Virtual environment approach, No PRMs. Don't do RPMs, just write scripts that copy files of the app to proper locations, and remember to remove them when uninstalling. Do the same for the virtual environment (python environment, renv, or conda)
Docker. Create Docker image that has all the needed packages, both Linux packages and python/R packages. Use an independent docker image/container for each app. Mount required system directories to the docker container to store in proper standard locations config files, log files, etc.
- Btw, one can actually use RPM approach within Docker
A custom deployment solution, often available in large copropations

I don't like any of the methods above:

RPM-approach. This does not allow me to freely run/develop different apps on the same machine
Virtual environment approach, No RPMs. I have to handle all the operations RPM otherwise would handle for me. Writing my own implementation of something that is already made well for RPM is not good.
Docker. Even small changes may require rebuilding the whole container. RPM is not managing configuration, logs, and other files in the system. Other software can't use RPM to check if my app is installed and thus reliably use it as a dependency. Security and vulnerabilities should be monitored and patched for each docker container independently.
A custom deployment solution.
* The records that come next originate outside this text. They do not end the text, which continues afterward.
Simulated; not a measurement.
{"formula": "In2PoSe2", "space_group": "I4_1md", "property": "relaxed structure and formation energy", "method": {"name": "r²SCAN+rVV10", "program": "our DFT code", "known_error": "On compounds with a large volume per atom in our tests, it missed measured formation enthalpies by 0.06 eV per atom and volumes by 1.7% on average."}, "notes": ["A learned potential took the relaxation's first steps, and DFT finished it. No distortion of lower symmetry was looked for, except any that an order of spins or orbitals brings, so the crystal may be unstable against one.", "The values with spin–orbit coupling rest on a further run, with no atom moved. All the others leave it out. In our tests on six compounds, our DFT code and VASP differed by 0.01 eV per atom on average in the coupling's effect on the formation energy.", "The hull is built from a list of measured and predicted phases of these elements, in the same method. Most of those were relaxed by a learned potential and then loosely by DFT, which in a few left the potential's cell as it was.", "Without spin–orbit coupling, which lowers free atoms of Tl, Pb, Bi and Po, the cohesive energy is too high.", "The density takes Po's mass number as 209.", "Our list of phases has no other structure of this formula, so none was compared.", "Nearly all the compounds of Po from which the hull is built are copies of like elements' compounds, so a missing competing phase is likelier than usual.", "Polonium has no stable isotope, so this crystal is radioactive.", "Without spin–orbit coupling, the gap in r²SCAN+rVV10 of a compound of Pb, Bi or Po can be far wider than the real one, as it is in PbTe and Bi₂Te₃.", "With spin–orbit coupling a gap in r²SCAN+rVV10 is usually too narrow, so it needn't be nearer the real one than the gap without."], "values": {"formation_energy_eV_per_atom": -0.537, "energy_above_hull_meV_per_atom": 1, "cohesive_energy_eV_per_atom": 3.17, "band_gap_eV": 1.43, "gap_is_direct": true, "least_direct_gap_eV": 1.43, "density_g_per_cm3": 5.81, "volume_Å3_per_atom": 34.08, "magnetic_order": "none", "formation_energy_with_spin_orbit_eV_per_atom": -0.519, "band_gap_with_spin_orbit_eV": 1.08, "least_direct_gap_with_spin_orbit_eV": 1.09, "dimensions_of_bonding": 3, "is_polar": true, "nearest_neighbours_Å": {"In–Se": 2.6, "In–Po": 2.83}, "neighbours": {"In": "3 Se (1 at 2.60 and 2 at 2.66 Å) and 1 Po at 2.83 Å [InSe₃, with angles of 95 and 97°]", "Po": "2 In at 2.83 Å (97° apart)", "Se": "3 In (1 at 2.60 and 2 at 2.66 Å)"}, "shortest_distances_of_other_pairs_Å": {"In–In": 3.55}, "lowest_mixture_of_other_formulas": [{"formula": "In2Se3", "space_group": "I4_1/amd", "share_of_atoms": 0.4, "formation_energy_eV_per_atom": -0.674, "structure_is_by_analogy": true}, {"formula": "InSe", "space_group": "R3m", "share_of_atoms": 0.32, "formation_energy_eV_per_atom": -0.654, "structure_is_from": "the Materials Project"}, {"formula": "In2Po5", "space_group": "C2/m", "share_of_atoms": 0.28, "formation_energy_eV_per_atom": -0.21, "structure_is_by_analogy": true}], "energy_above_that_mixture_meV_per_atom": 1}, "structure": {"cell": {"a": 7.775, "c": 11.278}, "sites": [["In", "8b", 0, 0.2285, 0], ["Po", "4a", 0, 0, 0.5835], ["Se", "8b", 0, 0.2477, 0.2299]], "relaxed_in": "r²SCAN+rVV10", "before_relaxation": {"source": "a guess, made by putting other elements into another crystal's structure, with its cell estimated from like compounds, by learned potentials and a fit to DFT's volumes", "space_group": "I4_1md", "cell": {"a": 7.826, "c": 11.714}, "sites": [["In", "8b", 0, 0.2269, 0], ["Po", "4a", 0, 0, 0.5927], ["Se", "8b", 0, 0.2486, 0.2233]]}}, "notes_on_the_results": {"notes": ["Through its 3 Se, In shares an edge with 1 In, and corners with 4 In (In–Se–In 97°). That count leaves out Po.", "The formation energy is relative to fcc In, simple cubic Po and trigonal Se.", "The relaxed crystal is itself among the listed phases, one built by analogy with a form of Ga₂TeSe₂.", "No moments survive from a start with parallel spins.", "The band gap is direct, at Γ."]}, "run_times": {"relaxation_and_ground_state": ["The learned potential PET-MAD, first guess at the structure, which DFT may not use (10 atoms): 11 s on 4 vCPUs (AMD EPYC).", "Our DFT code, r²SCAN+rVV10 single point, 3 runs (10 atoms): from 43 s (16 k-points) to 1.7 min (3×3×3 k-mesh, spin-polarised) on 4 vCPUs (Intel Xeon), summing to 3.4 min.", "Our DFT code, r²SCAN+rVV10 relaxation (10 atoms, 3×3×3 k-mesh, 12 steps): 8.1 min on 4 vCPUs (Intel Xeon).", "Our DFT code, r²SCAN+rVV10 single point with band energies, 2 runs (10 atoms, 3×3×3 k-mesh): 48 s (bands at 3 k-points) and 92 s (bands at 42 k-points) on 4 vCPUs (Intel Xeon).", "Our DFT code, r²SCAN+rVV10+SOC single point with band energies, 2 runs (10 atoms, 16 k-points): 57 s (bands at 8 k-points) and 5.1 min (with a search for the band edges over many further k-points) on 16 vCPUs (Intel Xeon).", "Together these used 2.5 vCPU-hours."]}}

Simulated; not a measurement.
{"formula": "SiSe2", "space_group": "Ibam", "property": "an insulator's quasiparticle gap, as photoemission measures it", "method": {"name": "G₀W₀, starting from the crystal as relaxed in r²SCAN+rVV10", "program": "dft", "settings": {"start": "HSE06"}, "as_run": ["G₀W₀ from HSE06, by the DFT code, on the structure that r²SCAN+rVV10 relaxed in the DFT code, with the screening's full dependence on frequency and without spin–orbit coupling or phonons."], "by_quantity": ["band gap, least direct gap: G₀W₀ from HSE06"], "in_general": "One step of many-body perturbation theory corrects a starting functional's band edges for screened exchange and correlation. Excitons, phonons and spin–orbit coupling, which usually lower absorption edges, are left out. Started from r²SCAN it averaged 0.1 eV above 24 simple solids' measured gaps, and started from HSE06 0.3, scattering by 0.2. From r²SCAN, shallow filled d levels left gaps too narrow, by 1.4 eV in CuCl and 0.5 in ZnO, probably partly because our basis is incomplete. The DFT code calculates the quasiparticle levels. Our own scripts extrapolate them in plane waves and k-points, interpolate the corrections onto the crystal's denser bands, and for heavy atoms may estimate spin–orbit coupling from its effect in r²SCAN.", "caveats": ["Those differ slightly, which adds to the error of any difference between the runs, and can by itself fail a check."]}, "notes": ["G₀W₀ from HSE06, by the DFT code, on the structure that r²SCAN+rVV10 relaxed in the DFT code, with the screening's full dependence on frequency and without spin–orbit coupling or phonons."], "caution": "Some of these results are doubtful; see the notes after them.", "structure": {"cell": {"a": 5.999, "b": 9.57, "c": 5.849}, "sites": [["Si", "4a", 0, 0, 0.25], ["Se", "8j", 0.2146, 0.1244, 0]], "relaxed_in": "r²SCAN+rVV10", "starting_structure": "a measured one from the Crystallography Open Database"}, "values": {"band_gap_by_G₀W₀_from_HSE06_in_eV": 3.7, "least_direct_gap_by_G₀W₀_from_HSE06_in_eV": 3.94, "excess_of_the_least_direct_gap_over_the_band_gap_by_G₀W₀_from_HSE06_in_eV": 0.24}, "notes_on_the_results": {"notes": ["Band gap by G₀W₀: 3.70 eV, indirect, from a point near k = (0.6, 0, 0) to the zone-boundary point k = (0, 1, 0). The least direct gap is 3.94 eV, at the zone-boundary point k = (0, 1, 0). Here k is in the reciprocal axes of the conventional cell.", "In HSE06, G₀W₀'s two edge states lie 2.63 eV apart. With bare exact exchange in place of HSE06's exchange and correlation they would lie 8.5 eV apart, so screening takes back 4.8 eV. The quasiparticles' weights Z are 0.79 at the top and 0.82 at the bottom.", "Convergence: 36 k-points, with the screening and the empty bands cut off at 100 eV, give an unconverged 3.51 eV. Extrapolating the mesh, from 16 and 36 points, changes that by +0.02 eV. Extrapolating the basis, by runs with harder PAW files and cutoffs of up to 260 eV on a coarser mesh, from r²SCAN, and by a remainder that is fitted to higher cutoffs in small cells, changes it by +0.17 eV. An edge lies between the mesh's points, where the correction is interpolated. The numerical error is about ±0.06 eV, mostly from the basis.", "Spin–orbit coupling changes r²SCAN's gap by under 0.02 eV."], "on_the_method": {"caveats": ["An edge lies between the mesh's points, where the correction is interpolated. The numerical error is about ±0.06 eV, mostly from the basis."], "uncertainty_of_the_calculation": {"band gap": "0.06 eV"}}}, "run_times": {"this_calculation": ["G₀W₀@HSE06 quasiparticle energies with their ground state, 2 runs (6 atoms, 417 bands, 100 eV screening cutoff): 26 s (16 k-points) and 57 s (36 k-points) on 4 vCPUs (AMD EPYC).", "G₀W₀@r²SCAN quasiparticle energies with their ground state (6 atoms, 4 k-points, 417 bands, 100 eV screening cutoff): 9 s on 4 vCPUs (Intel Xeon).", "G₀W₀@r²SCAN quasiparticle energies with their ground state, 3 runs (6 atoms, 4 k-points): from 46 s (446 bands, 105 eV screening cutoff) to 6.0 min (1,634 bands, 260 eV screening cutoff) on 4 vCPUs (Intel Xeon), summing to 8.8 min.", "r²SCAN+rVV10 single point with band energies (6 atoms, 72 k-points, bands at 12 k-points): 4 s on 4 vCPUs (Intel Xeon).", "r²SCAN single point, 2 runs (6 atoms): 4 s (72 k-points) and 8 s (245 k-points) on 4 vCPUs (Intel Xeon 6975P-C).", "r²SCAN single point with band energies, 3 runs (6 atoms, 72 k-points): from 5 s (bands at 1 k-point) to 15 s (bands at 78 k-points) on 4 vCPUs, summing to 26 s.", "r²SCAN+SOC single point with band energies (6 atoms, 72 k-points, with a search for the band edges over many further k-points): 8 s on 16 vCPUs (Intel Xeon).", "Together these used 46 vCPU-minutes."]}}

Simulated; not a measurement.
{"formula": "Cs2TlBr5", "space_group": "Pnma", "property": "electric field gradients and quadrupole couplings", "method": {"name": "r²SCAN+rVV10", "program": "dft", "known_error": "In our tests on 74 crystals, 83 quadrupole couplings of various elements lay typically 10% from the measured ones, and within 25% four times in five, though small ones can be far off."}, "notes": ["The gradients are for atoms at rest. Vzz is the tensor's principal value of largest size. A coupling is the size of eQVzz/h, for the isotope's tabulated quadrupole moment Q (Stone, IAEA, INDC(NDS)-0833, 2021). A site's number counts its element's sites in the structure's order.", "Spin–orbit coupling is left out, which can move the gradients at and beside Tl. In our tests it moved some heavy elements' by next to nothing, and Bi's in Bi₂Se₃ by over half.", "We haven't compared a gradient at Tl1 and Tl2 with measurement, so the known error doesn't cover it.", "The remaining notes are on the crystal's structure and ground state.", "The gap of a halide in r²SCAN+rVV10 is typically 25 to 35% too narrow, by our tests."], "caution": "Some of these results are doubtful; see the notes after them.", "structure": {"cell": {"a": 13.193, "b": 7.773, "c": 23.323}, "sites": [["Cs", "4c", 0.0346, 0.25, 0.2303], ["Cs", "4c", 0.2273, 0.25, 0.6877], ["Cs", "4c", 0.3799, 0.25, 0.4662], ["Cs", "4c", 0.3833, 0.25, 0.9015], ["Tl", "4c", 0.0565, 0.25, 0.8608], ["Tl", "4c", 0.3966, 0.25, 0.0889], ["Br", "4c", 0.0898, 0.25, 0.3848], ["Br", "4c", 0.1398, 0.25, 0.969], ["Br", "4c", 0.3047, 0.25, 0.1871], ["Br", "4c", 0.472, 0.25, 0.7555], ["Br", "8d", 0.0823, 0.5066, 0.1068], ["Br", "8d", 0.1348, 0.0347, 0.5356], ["Br", "8d", 0.1893, -0.0009, 0.8252]], "relaxed_in": "r²SCAN+rVV10", "starting_structure": "a measured one from the Crystallography Open Database"}, "values": {"sites": {"Cs1": {"Vzz_1e21_V_per_m2": -3.7, "asymmetry": 0.26, "isotope": "133Cs", "quadrupole_coupling_size_MHz": 0.307, "highest_NQR_line_MHz": 0.065}, "Cs2": {"Vzz_1e21_V_per_m2": -5.78, "asymmetry": 0.12, "isotope": "133Cs", "quadrupole_coupling_size_MHz": 0.48, "highest_NQR_line_MHz": 0.103}, "Cs3": {"Vzz_1e21_V_per_m2": 1.93, "asymmetry": 0.29, "isotope": "133Cs", "quadrupole_coupling_size_MHz": 0.16, "highest_NQR_line_MHz": 0.034}, "Cs4": {"Vzz_1e21_V_per_m2": 1.03, "asymmetry": 0.3, "isotope": "133Cs", "quadrupole_coupling_size_MHz": 0.086, "highest_NQR_line_MHz": 0.018}, "Tl1": {"Vzz_1e21_V_per_m2": 8.78, "asymmetry": 0.21}, "Tl2": {"Vzz_1e21_V_per_m2": -6.47, "asymmetry": 0.92}, "Br1": {"Vzz_1e21_V_per_m2": 39.2, "asymmetry": 0.03, "Vzz_axis": "towards a neighbouring Tl", "isotope": "79Br", "quadrupole_coupling_size_MHz": 292, "highest_NQR_line_MHz": 146}, "Br2": {"Vzz_1e21_V_per_m2": 26.8, "asymmetry": 0.02, "Vzz_axis": "towards a neighbouring Tl", "isotope": "79Br", "quadrupole_coupling_size_MHz": 200, "highest_NQR_line_MHz": 100}, "Br3": {"Vzz_1e21_V_per_m2": 42.1, "asymmetry": 0.08, "Vzz_axis": "towards a neighbouring Tl", "isotope": "79Br", "quadrupole_coupling_size_MHz": 314, "highest_NQR_line_MHz": 157}, "Br4": {"Vzz_1e21_V_per_m2": 17.6, "asymmetry": 0.08, "Vzz_axis": "towards a neighbouring Tl", "isotope": "79Br", "quadrupole_coupling_size_MHz": 131, "highest_NQR_line_MHz": 65.6}, "Br5": {"Vzz_1e21_V_per_m2": 29.4, "asymmetry": 0.04, "Vzz_axis": "towards a neighbouring Tl", "isotope": "79Br", "quadrupole_coupling_size_MHz": 219, "highest_NQR_line_MHz": 110}, "Br6": {"Vzz_1e21_V_per_m2": 45.7, "asymmetry": 0.11, "Vzz_axis": "towards a neighbouring Tl", "isotope": "79Br", "quadrupole_coupling_size_MHz": 341, "highest_NQR_line_MHz": 171}, "Br7": {"Vzz_1e21_V_per_m2": 28.8, "asymmetry": 0.01, "Vzz_axis": "towards a neighbouring Tl", "isotope": "79Br", "quadrupole_coupling_size_MHz": 215, "highest_NQR_line_MHz": 108}}}, "ground_state": {"method": "r²SCAN+rVV10", "program": "dft", "energy_above_hull_meV_per_atom": 5, "magnetic_order": "none"}, "notes_on_the_results": {"notes": ["By Löwdin's projections, Br1's p orbital along the axis of Vzz holds 1.54 electrons, and the two across it 1.88 each on average; Br3's p orbital along the axis of Vzz holds 1.52 electrons, and the two across it 1.87 each on average; Br6's p orbital along the axis of Vzz holds 1.51 electrons, and the two across it 1.88 each on average. These counts move charge from anions to cations, so they compare only between sites with like neighbours, and to about 0.03 electron. In our tests such counts followed large changes of a gradient, but not always those of about 10%.", "Where the asymmetry is near 1, Vzz's sign and axis say little."]}, "run_times": {"this_property": ["r²SCAN+rVV10 single point with electric field gradients (64 atoms, 24 k-points): 51 s on 16 vCPUs (AMD EPYC).", "r²SCAN+rVV10 single point (64 atoms, 24 k-points): 98 s on 16 vCPUs (AMD EPYC).", "Together these used 40 vCPU-minutes."]}}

Well... this is not universal - it would not work in case you company does not have managed service of such sort.

Proposed approach

So, here is the proposed approach, which is a compromise of a sort.

Create RPM containing my app, which depends only on Linux packages.
Use RPM Scriptlet
- In the %post section (execute at install or upgrade on the target system) of the rpm's spec file, install the python virtual environment using pip and the requirements.txt file included in RPM. If app is installed in /opt/app1, then create environment in /opt/app1/penv
- In the %postun section (execute at uninstall on the target system) remove files of the python virtual environment

Benefits: maintainability benefits of RPMs + flexibility/reproducibility that comes with virtual environments

Drawbacks: RPM manager does not know about files in the python virtual environment directory. And as such, can't verify their integrity or handle conflict (if other packages would want to write to the same location)

Possible alternative - package environment to RPM

There is also an option to package the virtual environment into a separate RPM using the package rpmenv, and then make your code depend on it. However, it did not work for me - RPM failed to build. I am sure it is possible to make it work eventually, but this means that extra steps may be required.